About the Authors

EunJin (E.J.) Bahng is an Associate Professor in the School of Education teaching future teachers how to teach science. She was a full time school teacher and earned her Ph.D. in science education at Arizona State University. She was a state coordinator for a nationwide online mentoring program for newly hired secondary science teachers and engaged in multiple research projects. She was an instructor in the Multilingual Multicultural Elementary Education Program. At ISU, Dr. Bahng teaches science methods and Nature of Science courses for graduating teacher candidates planning to teach in both elementary and secondary schools. Also, she teaches an introductory educational research course to a diverse group of graduate students in the Student Affairs program. Dr. Bahng’s scholarship involves the professional development of new science teachers through a number of different subject-specific mentoring programs.  Her work also involves exploring innovative and meaningful ways to integrate the Arts into STEM fields (STEAM).
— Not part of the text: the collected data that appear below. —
Simulation summary

compound, symmetry, case, theory, remark, result
amorphous In-Ga-Zn oxide (In:Ga:Zn = 4:1:1), -, "O atom (bonded to 2 In and 1 Ga at 1.84 to 2.17 Å), defect-free, quenched sample 2", HSE06 on r2SCAN geometries, such values missed their lab check; a learned potential made the glass, electric quadrupole coupling constant C_Q of the O-17 nucleus -4.13 MHz
gas-phase abstraction Ir(EtCp)(cod) + OH → Ir(cyclo[C(CHCH3)CHCHCHCH])(cod) + H2O, -, "cod: 1,5-cyclooctadiene", ωB97X-D3(BJ), -, "entropy of the doublet transition state relative to the separated reactants at 298 K and 1 bar -144.1 J/(mol K); ΔZPE‡ (doublet, relative to separated reactants) -2.9 kJ/mol"
beta-Ga2O3, -, "Cr atom occupying a Ga lattice site, Ga site with 6 O ligands, mean bond length 2.00 Å, net spin moment 2 μB when the charge is +1 and 3 μB when it is 0", HSE, the host also self-traps holes; such energies were too low in their lab check, "vertical PL energy, valence band hole captured by the defect at q = 0 0.29 eV; vertical optical transition energy for hole ionization at q = +1 2.18 eV"
vacuum-separated Hf0.5Zr0.5O2 (010) slab containing 6 cation planes and constructed from the non-centrosymmetric orthorhombic structure (space group Pca2_1), -, "[001] polar axis, layer-by-layer Hf/Zr ordering, biaxial strain ε = +3%, adsorbate-free", one-shot HSE06 on r2SCAN+rVV10 orbitals and geometries, this method missed its lab check; the k-mesh can miss a band edge, ionisation energy I from bulk Ev (mean of top and bottom faces) 8.68 eV
amorphous In-Ga-Zn oxide (In:Ga:Zn = 2:1:1), -, "O atom (bonded to 2 In and 2 Zn; 3.46 Å from the defect) at an O vacancy (charge 0; the missing O was bonded to 4 In; nearest metals In at 1.9 Å, In at 2.2 Å, In at 2.6 Å, In at 2.7 Å and Zn at 3.2 Å)", r²SCAN, not checked against measurements; a learned potential made the glass; with the core hole its sign may differ, "O 1s BE shift (initial state only) vs. mean O BE of the defect-free film -0.11 eV; initial-state contribution to the O 1s binding energy shift, referenced to the same atom with no defect present -0.19 eV"
polar Pca2₁ phase of HfO2 with 18.8 cat.% Sm and compensating vacancies on 4.69% of O sites, -, "zero pressure, one Hf26Sm6O61 SQS", r2SCAN+rVV10, the polar phase is strongly distorted, Born effective charge Z* of Sm (average) 4.07 e; Born effective charge Z* of Hf (average) 5.13 e; Born effective charge Z* of O (average) -2.59 e
amorphous In-Zn-O with In:Zn = 1:2, -, O atom (of those within 4 Å) whose 1s level changes most at interstitial H (charge -1), HSE06 ΔSCF on r2SCAN geometries, "not checked against measurements; a learned potential made the glass; without the cell's charged background, about 0.2 eV higher per unit of positive charge; some sites may ionize in a larger cell; some sites aren't minima in HSE06; some sites include a lasting rearrangement of the glass; most sites probably have a lower form", "O 1s XPS binding-energy shift from the element's mean in the defect-free film (8-site average) -0.10 eV; XPS binding-energy shift of O 1s from the oxygen average in the defect-free film (lowest value among 8 sites) -0.53 eV; highest O 1s core-level shift among 8 sites, relative to the mean O 1s binding energy of the defect-free film 0.34 eV"
CH3OH on acac-precovered Rh(111) (1.9 acac/nm²), -, "1.57 nm² cell, acac: acetylacetonate", RPBE//rev-vdW-DF2, the same calculation in rev-vdW-DF2 missed its lab check on clean surfaces; the clean surface's cell may differ in width, change in adsorption energy relative to the clean surface (positive = weaker binding) -0.02 eV
OH-terminated amorphous HfO2 (6.7 OH nm⁻²), -, "reaction HfCl4 → HfCl3* + Cl* at a full inhibitor layer of acetic acid (bound by AcOH + OH* → C2H3O2* + H2O; 6.7 per nm²), slab cell with a surface area of 1.19 nm²", rev-vdW-DF2//r2SCAN+rVV10, "not checked against measurements; from a constrained structure, not a true saddle; one patch of a glass that a learned potential made; other bonds change too", "ΔE‡ relative to the separated reactants 3.12 eV; activation barrier from the adsorbed state 4.48 eV; change in transition-state energy due to the inhibitor (inhibited − uninhibited, most favorable site on each) 4.88 eV"
one Ru atom on free-standing monolayer h-BN with a divacancy, -, "where it lands, in a periodic sheet of 70 atoms", r2SCAN+rVV10, -, E_HOMO − E_vac (atom side) -4.72 eV; LUMO energy relative to the vacuum level on the atom's side -3.38 eV
H interstitial near the nitrided SiO2/4H-SiC interface on the polar faces, -, "1.0 Å into the 4H-SiC from interface 1, the Si face, (0001), of 4H-SiC against nitrided SiO2, bonded to 1 C + 1 Si at charge +1, bonded to 2 Si at charge -1", r²SCAN, one site in one model; a metastable level in HSE06; the same calculation in HSE06 missed its lab check, "Et − Ev (+1/0), 4H-SiC 1.77 eV"
an isolated pair of neutral Kr and Cs atoms, -, "lowest electronic state found, head-on collision, by centre-of-mass energy", scalar-relativistic CCSD(T), not checked against measurements, distance of closest approach at 1000 eV 0.699 Å; distance of closest approach at 3000 eV 0.4897 Å
bare Mo(110), -, "O atom (bonded to C, and to 2 Mo of the surface) of intact adsorbed CO, coverage 0.89 per nm²", r2SCAN ΔSCF on r2SCAN+rVV10 geometries, -, BE(O 1s) relative to the Fermi edge with single-line experimental calibration 531.64 eV
Ru(0001) with 1 ML of H in fcc sites, -, "C atom (in C6H16N, which has no bond to the surface; bonded to 2 H, N and C; one of 3 alike) of reacted NEt3 (turned into C6H16N (with H from the slab, with no bond to the surface)), adsorption density 0.99 nm⁻²", r2SCAN on r2SCAN+rVV10 geometries, other products may be lower, Bader effective charge of carbon in the ground state 0.31 e
RuAl, Pm-3m, "step along [1-10] on the (110) surface, unreconstructed, one layer high, from the vicinal (2 2 -1) surface with terraces 6.0 Å wide, lowest-energy edge termination in PBEsol at midway chemical potentials, whose least coordinated atom is Al with 7 neighbours, with 0.5 more Al atoms per period than the crystal and its terraces would have", RPBE on rescaled PBEsol geometries, the same calculation in r2SCAN+rVV10 missed its lab check, ledge energy per edge period with μ at the mean of its pure-element bounds 201 meV; step formation energy β per unit length (chemical potentials halfway between the elemental limits) 47.1 meV/Å; formation energy per step period at the chemical potential of elemental ruthenium 516 meV; formation energy per step period at the chemical potential of elemental aluminum -113 meV
the Mo vacancy on Mo/Si-terminated A15 Mo3Si(211), -, "ideal cut, lowest-energy termination", RPBE + transition-state theory with r2SCAN vibrations, the same calculation in r2SCAN missed its lab check on pure metals' adatoms; this ideal face wouldn't be stable in equilibrium, "log₁₀(D⊥ / cm² s⁻¹) of the defect at 300 °C, perpendicular to [01-1] -17.0; log10(δD_s / cm³ s⁻¹) at 100 °C across [01-1], stoichiometric crystal -40.1; log10(δD_s / cm³ s⁻¹) at 300 °C across [01-1], stoichiometric crystal -29.3; log10(δD_s / cm³ s⁻¹) at 400 °C across [01-1], stoichiometric crystal -26.2"
TiZrPb2O6, R3m, "Hf atom occupying a Zr lattice site, using elemental reference phases for the atomic chemical potentials", r2SCAN with HSE06 band edges, not checked against measurements, "defect formation energy with EF halfway between the VBM and CBM -0.22 eV; energetically most favorable charge state, Fermi level halfway between VBM and CBM 0.00 e"
aq. reaction producing CH4 + SiF4 from SiF3(CH3) + HF, -, "1 molar in pure water, molecules treated as undissociated, explicit solvent omitted", LC-ωPBE-D3(BJ)/SMD//B3LYP-D4, checked against only a few measurements; the continuum hydrates HF too weakly, reaction free energy at 25 °C -85.7 kJ/mol
Al3Ta, I4/mmm, "0.2 at.% excess Al, D022 structure", PBEsol + dilute-defect thermodynamics, the same calculation in r2SCAN missed its lab check on diffusion in compounds; a lower path may exist, effective activation energy for divacancy-mediated diffusion along the c axis at 300 °C (formation + migration) 5.35 eV
4H-SiC(11-20) with H on all other sites, -, "reaction B(CH3)3(g) → B(CH3)2* + CH3* (dissociative adsorption; B(CH3)2 goes to the C atom and CH3 to the Si atom) at two bonded surface atoms (bare Si and bare C), lateral cell area of 1.07 nm²", HSE06-D3(BJ)//r2SCAN+rVV10, r2SCAN+rVV10 missed its lab check on barriers, "activation energy from the adsorbed state 0.22 eV; ΔETS with reactants at infinite separation as reference -0.34 eV; reverse reaction barrier 1.92 eV; Ea,overall (largest energy increase from any state to a later one) 0.22 eV"
SiO2-covered Si3N4 (model 2), -, N atom (bonded to 3 Si at 1.74 to 1.79 Å; 2.7 Å into the amorphous Si3N4 from the interface) in a stack, r2SCAN ΔSCF on HSE06 geometries, atoms' shifts narrowly missed their lab check; one small model of the interface, N 1s core-level shift with respect to the mean binding energy in the a-Si3N4 interior 0.21 eV
amorphous Ga-Zn-O with Ga:Zn = 1:2, -, "O atom (neighbours Ga at 1.85 Å (which has 4 O), Zn at 1.94 Å (4 O), Zn at 2.08 Å (4 O), Zn at 2.24 Å (4 O); 2.65 Å from the defect) at interstitial H (charge -1; as H on metal; nearest metals Zn at 1.6 Å, Zn at 1.7 Å, Zn at 2.9 Å, Ga at 3.0 Å and Zn at 3.2 Å)", HSE06 on r2SCAN geometries, such values missed their lab check; a learned potential made the glass; usually not the lowest form at this charge, electric quadrupole coupling constant C_Q of the O-17 nucleus -2.77 MHz; quadrupolar asymmetry parameter ηQ 0.59
free-standing single layer of 1T-PtSe2 with one adsorbed selenium atom, -, -, r2SCAN+rVV10, depends on the cell's size; such values missed their lab check, acceptor ionization energy (0/-) 1.93 eV; trap depth Ec − Et (0/-) -0.35 eV; ε(0/-1) vs. vacuum -4.02 eV
binding of HF to [ReO3(OH)(H2O)] in water to give [ReO3F(H2O)2], -, -, r2SCAN-D4/SMD//B3LYP-D4 with no outer waters, "not checked against measurements, and ωB97M-V/SMD's mean absolute error on binding constants is 8.1 log units", log_10 K (25 °C) 3.9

With her colleagues, she is a recipient of the Journal of Research in Science Teaching “Paper of the Year, 2012” award. She recently co-authored a textbook, Children Doing Physics (2nd ed) and is also a recipient of a Miller Faculty Fellowship and a Reiman Gardens Science Communication Fellowship, as well as a recipient of a CHS Innovative Teaching Initiative grant. Along with 12 colleagues from various disciplinary areas, she participates in the ISU Sustainable Peace Faculty Learning Community since 2019 and leads an ISU Honors program seminar, Arts and Science of Peace. She enjoys swimming and reciting Shakespeare, and wrote a children’s book, “Aari’s Arirang Adventure” (Request the Ebook version).

 

John Hauptman is a professor in the Physics and Astronomy Department at ISU and a research physicist in elementary particle physics.  He teaches a wide variety of courses but most recently he concentrates on the physics course for elementary teacher candidates in which the hands-on experiments and measurements include most areas of physics and are directly adaptable to the elementary classroom.  He also developed and taught the interdisciplinary Newspaper Physics ISU Learning Community course as well as Honors courses that combined physics with English and physics with philosophy.  As an experimental particle physicist, he has been involved in various international, national, and regional experiments at several physics laboratories and now focuses on a novel experiment with professor Sehwook Lee to search for magnetic monopoles at Kyungpook National University in Daegu, Korea.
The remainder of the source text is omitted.